I am returning to learning some probability after a 5-6 year hiatus. I am looking at a problem from my old college book, which I think I have solved, but I am surprised doesn't have a simpler answer. I want to see if anyone here can give a better answer. I see this form of problem come up a bunch, since its just a standard discrete PMF, but it is capped at some arbitrary spot.
Here is the problem.
An internet service provider uses 50 modems to serve the needs of 1000 customers. It is estimated that at a given time each customer will need a connection with probability $0.01$ independent of the other customers.
(a) What is the PMF of the number of modems in use at the given time?
(b) Repeat part (a) by approximating the PMF of the number of customers that need a connection with a Poisson PMF.
(c) What is the probability that there are more customers needing a connection than there are modems? Provide an exact as well as an approximate formula based on the Poisson approximation of part (b).
My answer is as follows.
(a) Using $p$ for the PMF. $p(k) = \binom{1000}{k}(0.01)^k(0.99)^{1000-k}$ for $k < 50$ and $p(50) = 1-\sum_{i=0}^{49}\binom{1000}{i}(0.01)^i(0.99)^{1000-i}$.

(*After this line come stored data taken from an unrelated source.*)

Simulation summary

[DFT (r2SCAN)] cubic YNi4Sn12 (space group Im-3, cubic): Ni–Sn nearest-neighbor distance = 2.54 Å, Y–Sn nearest-neighbor distance = 3.43 Å
[DFT (r2SCAN)] monoclinic Ga2Al3O8 (space group C2/m, monoclinic): Ga–O nearest-neighbor distance = 1.84 Å, Al–O nearest-neighbor distance = 1.87 Å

Computed values

Formula, System, Theory, Remark, Quadrupole coupling C_Q of ²H [MHz], Field-gradient asymmetry η
amorphous InGaZnO4 (cooled at 270 K/ps), "H atom (of a hydroxyl; nearest O at 0.971 and 2.51 Å; its O has Ga at 1.90 Å (which has 4 O), In at 2.30 Å (6 O)) at interstitial H (charge -1; as a hydroxyl; nearest metals Ga at 2.4 Å, In at 2.6 Å, In at 2.6 Å, Zn at 3.0 Å and Ga at 3.2 Å)", LAK on r2SCAN geometries, "such values missed their lab check, which had only other elements; a learned potential made the glass; it may ionize in a larger cell; metals trap two of the electrons, and in HSE06 such forms are almost never as stable as charge +1; includes a lasting rearrangement of the glass", 0.283, 0.04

Simulation summary

1. Hf3PdCu2Zn3 (P-62m): optB88-vdW DOS near EF (about ±0.2 eV) 0.672 states/eV per atom
2. B2 RhIn, under biaxial strain of +3% in the (001) plane: DFT (r2SCAN) DOS near EF (about ±0.2 eV) 0.514 states/eV per atom, average vF 4.330 10⁵ m/s, E(ε) − E(0) 12.09 meV atom⁻¹, average in-plane normal stress (+ tensile, − compressive) 5.443 GPa
3. W2HfS5Te (P3m1): DFT-LDA DOS near EF (about ±0.2 eV) 0.174 states/eV per atom
4. TaMoN (P4/nmm), +2% uniaxial deformation along [001]: DFT (PBEsol) DOS near EF (about ±0.2 eV) 0.259 states/eV per atom, E(ε) − E(0) 6.568 meV atom⁻¹, tension-positive uniaxial stress 8.631 GPa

{"compound": "In3Ga3S2Te4", "space_group": "Cm", "system": "Zn substituting for Ga (site 2 of 3), 1 in 9", "method": "rev-vdW-DF2", "remark": "doubtful: it includes the strain energy of another functional's geometry", "substitution energy [eV]": 0.61}
{"compound": "LaCu2GaSn", "space_group": "P4/nmm", "system": "(100) surface, 6.6 Å film", "method": "HSE06", "remark": "doubtful: the cells may differ in a second way, such as a distortion that only some of them made, so their differences needn't come from the stated change", "work function [eV]": 3.82}
{"compound": "KAcCl₄", "space_group": "P4/mmm", "system": "cesium atom occupying a potassium lattice site (CsK), 1 in 4", "method": "BEEF-vdW", "remark": "doubtful: it includes the strain energy of another functional's geometry", "substitution energy [eV]": 0.16}
{"compound": "K₅H₄F", "space_group": "Immm", "system": "(100) face, 7.8 Å film", "method": "HISS", "ionization potential [eV]": 4.41}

Calculated properties

Sr4MnCuO6 in C2/m by CHGNet 0.3.0 (machine-learned potential) => V/N 15.2 Å³ per atom
rubidium tellurite in P321, -1.5% biaxial strain parallel to (0001) by r2SCAN => V/N 22.5 Å³ per atom [expt.: unstrained Rb2TeO3 (C2/m): volume = 22.73 Å³/atom (diffraction)]
Si7C in Amm2, -1% biaxial strain parallel to (010) by GFN1-xTB (tight binding) => V/N 18.8 Å³ per atom
RbCsGaF5 in Pmmm by r2SCAN => V/N 20.1 Å³ per atom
Simulation summary

* Ba2Sr2Ir2O9 [P-3m1]: HSE06 calculated Eg 0.00 eV
* hexagonal SrZn2 [P6_3/mmc, No. 194]: HSE12s calculated Eg 0.00 eV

At the r2SCAN+rVV10 level, Bi2 Te5 W1 (space group P1̄) shows a crystal density of 7.66 g/cm^3, a formation energy ΔE_cp relative to the most competing phases of 45 meV atom⁻¹, an energy of cohesion of 3.42 eV per atom and a N(E_F) of 0.12 per eV per atom.
According to r2SCAN+rVV10, Cu1 O5 Ru1 (space group P2/m) has a crystal density of 5.35 g/cm^3, a formation energy ΔE_cp relative to the most competing phases of 41 meV atom⁻¹, an energy of cohesion of 4.34 eV per atom and a N(E_F) of 0.20 per eV per atom.
At the r2SCAN meta-GGA level, In1 Nb1 Sn1 (space group P2/m) (non-spin-polarized) shows a crystal density of 8.38 g/cm^3, an energy of cohesion of 3.99 eV per atom and a N(E_F) of 0.725 per eV per atom.
At the r2SCAN+rVV10 level, C1 Ge1 (space group P2₁/m) shows a crystal density of 4.33 g/cm^3, a formation energy ΔE_cp relative to the most competing phases of 54 meV atom⁻¹, an energy of cohesion of 5.83 eV per atom and a N(E_F) of 0.01 per eV per atom.
At the r2SCAN meta-GGA level, Ca4P2Se (space group Cmcm) shows a crystal density of 2.62 g/cm^3, a formation energy ΔE_cp relative to the most competing phases of 58 meV atom⁻¹ and an energy of cohesion of 4.08 eV per atom.
According to r2SCAN meta-GGA, Au3 Ge1 K1 S4 (space group P2₁2₁2₁) has a crystal density of 5.91 g/cm^3 and an energy of cohesion of 3.48 eV per atom.
At the r2SCAN+U level, Mg1 O6 Si1 Y2 (space group P2₁/c) shows a crystal density of 5.24 g/cm^3.
At the r2SCAN meta-GGA level, B1 Y4 (space group P3̄1m) shows a crystal density of 4.40 g/cm^3, a formation energy ΔE_cp relative to the most competing phases of 58 meV atom⁻¹, an energy of cohesion of 4.67 eV per atom and a N(E_F) of 0.74 per eV per atom.
At the r2SCAN+rVV10 level, Au2 Ir2 Te5 (space group Pm) shows a crystal density of 10.97 g/cm^3, a formation energy ΔE_cp relative to the most competing phases of 27 meV atom⁻¹, an energy of cohesion of 4.15 eV per atom and a N(E_F) of 0.22 per eV per atom.
According to r2SCAN+U, Ge1 Ni3 O5 (space group R3̄m) has a crystal density of 6.15 g/cm^3 and a formation energy ΔE_cp relative to the most competing phases of -2 meV atom⁻¹.
According to r2SCAN+U, Ge1 Ni1 O4 Zn1 (space group P4₁22) has a crystal density of 6.09 g/cm^3.
According to HSE06 hybrid DFT, Mn1 O6 Os2 (space group P4₂/mnm) has a crystal density of 9.26 g/cm^3 and a formation energy ΔE_cp relative to the most competing phases of 12 meV atom⁻¹.
At the r2SCAN+rVV10 level, Bi1 O5 Ru2 (space group P2₁/m) shows a crystal density of 8.71 g/cm^3, a formation energy ΔE_cp relative to the most competing phases of 177 meV atom⁻¹ and an energy of cohesion of 4.83 eV per atom.
According to r2SCAN meta-GGA, Be2 Cu2 Ge1 O5 (space group P2₁/m) has a crystal density of 5.46 g/cm^3, a formation energy ΔE_cp relative to the most competing phases of 70 meV atom⁻¹ and an energy of cohesion of 5.18 eV per atom.
At the r2SCAN+rVV10 level, Cl2 P5 S32 Sc3 Si3 Zr5 (space group P1) shows a crystal density of 2.82 g/cm^3, a formation energy ΔE_cp relative to the most competing phases of 29 meV atom⁻¹ and an energy of cohesion of 4.66 eV per atom.
According to r2SCAN meta-GGA, Si1 Ta1 (space group C2/m) has a crystal density of 11.27 g/cm^3, a formation energy ΔE_cp relative to the most competing phases of 129 meV atom⁻¹, an energy of cohesion of 6.76 eV per atom and a N(E_F) of 0.26 per eV per atom.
DFT results

We ran HSE06 on a neutral N self-interstitial in monoclinic Hf5CrN6 in P2/m (24-atom supercell, elemental reference states) (remark: doubtful: it includes the strain energy of another functional's geometry) and found that its formation energy is 2.58 eV. We ran r2SCAN+rVV10 on the (001) orthorhombic YTaN2O surface in Pnma (11.0 Å thick film) and found that its calculated band gap is 2.21 eV. In the lab, bulk YTaN2O (alloy, Pnma) shows a band gap of 2.1 eV (diffuse reflectance).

Calculated properties

According to DFT-r2SCAN, the (107) surface of Hf2Au (I4/mmm) has a surface energy of 1.93 J/m².
At the DFT-r2SCAN level, the (212) surface of OsGa3 (P42/mnm) (remark: may be polar) shows a surface energy of 1.60 J/m².
According to DFT-r2SCAN, La$_{3}$RhSe$_{2}$ (#12) has a density of 6.58 g/cm³, an energy above competing phases of 38 meV/atom, a cohesive energy of 5.45 eV/atom and a states at Fermi level of 0.64 per eV per atom.
According to DFT-HSE06, pyrochlore Y$_{2}$Pt$_{2}$O$_{7}$ has a computed band gap of 3.15 eV.
At the DFT-HSE06 level, Ba$_{3}$Sr$_{4}$O$_{7}$ (#166) (temperature: 300) shows a lattice thermal conductivity in its best direction at 300 K by the Boltzmann equation in HSE06 of 3.51 W/(m K), a mean lattice thermal conductivity with one isotope of each element at 300 K by the Boltzmann equation in HSE06 of 3.40 W/(m K), a share of the heat-carrying phonons' scattering that is by four-phonon collisions at 300 K by the Boltzmann equation in HSE06 of 16.7 %, a free path beyond which half of the heat is carried at 300 K by the Boltzmann equation in HSE06 of 12.0 nm, a lattice thermal conductivity along a at 300 K by the Boltzmann equation in HSE06 of 3.51 W/(m K) and a lattice thermal conductivity along b at 300 K by the Boltzmann equation in HSE06 of 3.51 W/(m K).
At the r2SCAN with the gap of HSE06, with independent particles level, La$_{5}$AlSi$_{2}$O$_{13}$ (#6) shows a highest principal long-wave refractive index of 1.86 and an energy of the single oscillator that stands for its dispersion of 11.2 eV.
At the r2SCANh level, La$_{4}$Ga$_{6}$O$_{15}$ (#46) shows a volume of 13.5 Å³ per atom. In experiments on it, the volume is 13.54 Å³/atom (293 K, diffraction).
According to strained cells' stresses (r2SCAN), LaGaSe$_{2}$ (#6) has a longitudinal modulus, as AMSET was given it of 113 GPa.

DFT results

When intermetallic Nb$_3$Ta$_3$PtAl [R3] (+2.25% equibiaxial strain in (0001)) is calculated with DFT-r2SCAN, the lattice constant a is 7.482 Å, the lattice constant c is 8.763 Å, the density is 12.24 g/cm³, the mean distance to the nearest neighbour is 2.664 Å, the shortest distance from Pt to its first shell of neighbours is 2.869 Å and the longest distance from Pt to its first shell of neighbours is 2.944 Å.
When a 2D sheet of SnSTe (+1% in-plane biaxial strain) is calculated with DFT (LDA), the density of states within about 0.2 eV of the Fermi level is 0.257 states/eV per atom.
We ran PET-OMat-S (machine-learned potential) on TaC (tantalum carbide) [P6$_3$/mmc] (starting prototype: NiAs) and found that its volume is 11.8 Å³/atom. Measurements on TaC (Fm-3m) find a volume of 11.04 Å³/atom (diffraction).
When Y$_2$O$_3$ (yttrium oxide) [R-3c] (+1.5% biaxial strain parallel to (0001), zero out-of-plane strain) is calculated with HSE06@PBE, the computed smallest direct gap is 5.946 eV. In experiments on unstrained Y2O3 (cubic, Ia-3), the band gap is 5.6 eV.
We ran DFT-PBEsol on HfSnO$_4$ (hafnium tin oxide) [P-42$_1$m] and found that its static dielectric constant is 18.2.
When β-Ge$_3$N$_4$ [P6$_3$/m] (starting from the P63 structure) is calculated with DFT-PBE, the energy relative to the P63/m structure is 0.00 meV/atom.
When intermetallic CdZn$_2$Sn [F-43m] is calculated with DFT-PBEsol, the volume is 19.8 Å³/atom.
We ran DFT-PBEsol on MgAlCH [P4/mmm] (uniaxially strained by -1.5% along [110]) and found that its mean transverse strain is 0.479 %.
When TaNbO$_5$ (tantalum niobium oxide) [Pm] is calculated with HSE06@PBE, the computed smallest direct gap is 4.273 eV.
When NaSnVO4 [Pmc21] is calculated with PBE+U, the largest spin moment on one atom is 1.880 μB.
When ZrSnS$_4$ (zirconium tin sulfide) [P2/m] (uniaxially strained by +2% along [001]) is calculated with PBE+D3(BJ), the longest distance from S to its first shell of neighbours is 2.660 Å and the mean transverse strain is -0.519 %.
We ran DFT-PBEsol on InBAs$_2$ [P-4m2] and found that its density is 5.696 g/cm³, its mean distance to the nearest neighbour is 2.272 Å, its lattice constant a is 3.736 Å, its lattice constant c is 5.755 Å and its mean distance from the As site to its 2 nearest neighbours is 2.172 Å.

First-principles data

Compound  Symmetry  Method  Result
hexagonal Ir3Y5  #193  r²SCAN  density 9.07 g/cm³
cubic IrInBa2O6  #225  r²SCAN  energy of formation -2.06 eV/atom
monoclinic UMgBa2S6  #14  r²SCAN+rVV10  energy of formation -1.93 eV/atom
RbNaNbCl6  P-31c  r²SCAN+rVV10 shifted to the HSE06 gap  refractive index at 589 nm (across c) 1.68; refractive index at 589 nm (along c) 1.72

(b) $p(k) = \frac{10^ke^{-10}}{k!}$ for $k < 50$ and $p(50) = 1 - \sum_{i = 0}^{49} \frac{10^ie^{-10}}{i!}$
(c) Just have to remove the case where there are exactly 50 customers, so we get using the binomial PMF $$1-\sum_{i=0}^{50}\binom{1000}{i}(0.01)^i(0.99)^{1000-i}$$ and using the Poisson PMF I get this $$1 - \sum_{i = 0}^{50} \frac{10^ie^{-10}}{i!}$$ To compute those last two I needed to use wolfram alpha. Is there another form that makes these easier to compute by hand?
Thank you.
EDIT: I noticed I forgot the case where $i = 0$ in all of my summations. Ian's solution in the comments key'd me into that since my solutions were not smaller than his upper bound given by the Lagrange error. WolframAlpha had a hard time giving me approximations when I typed in my formulas as I did before. But I could establish that the values were much smaller as expected by the Lagrange error.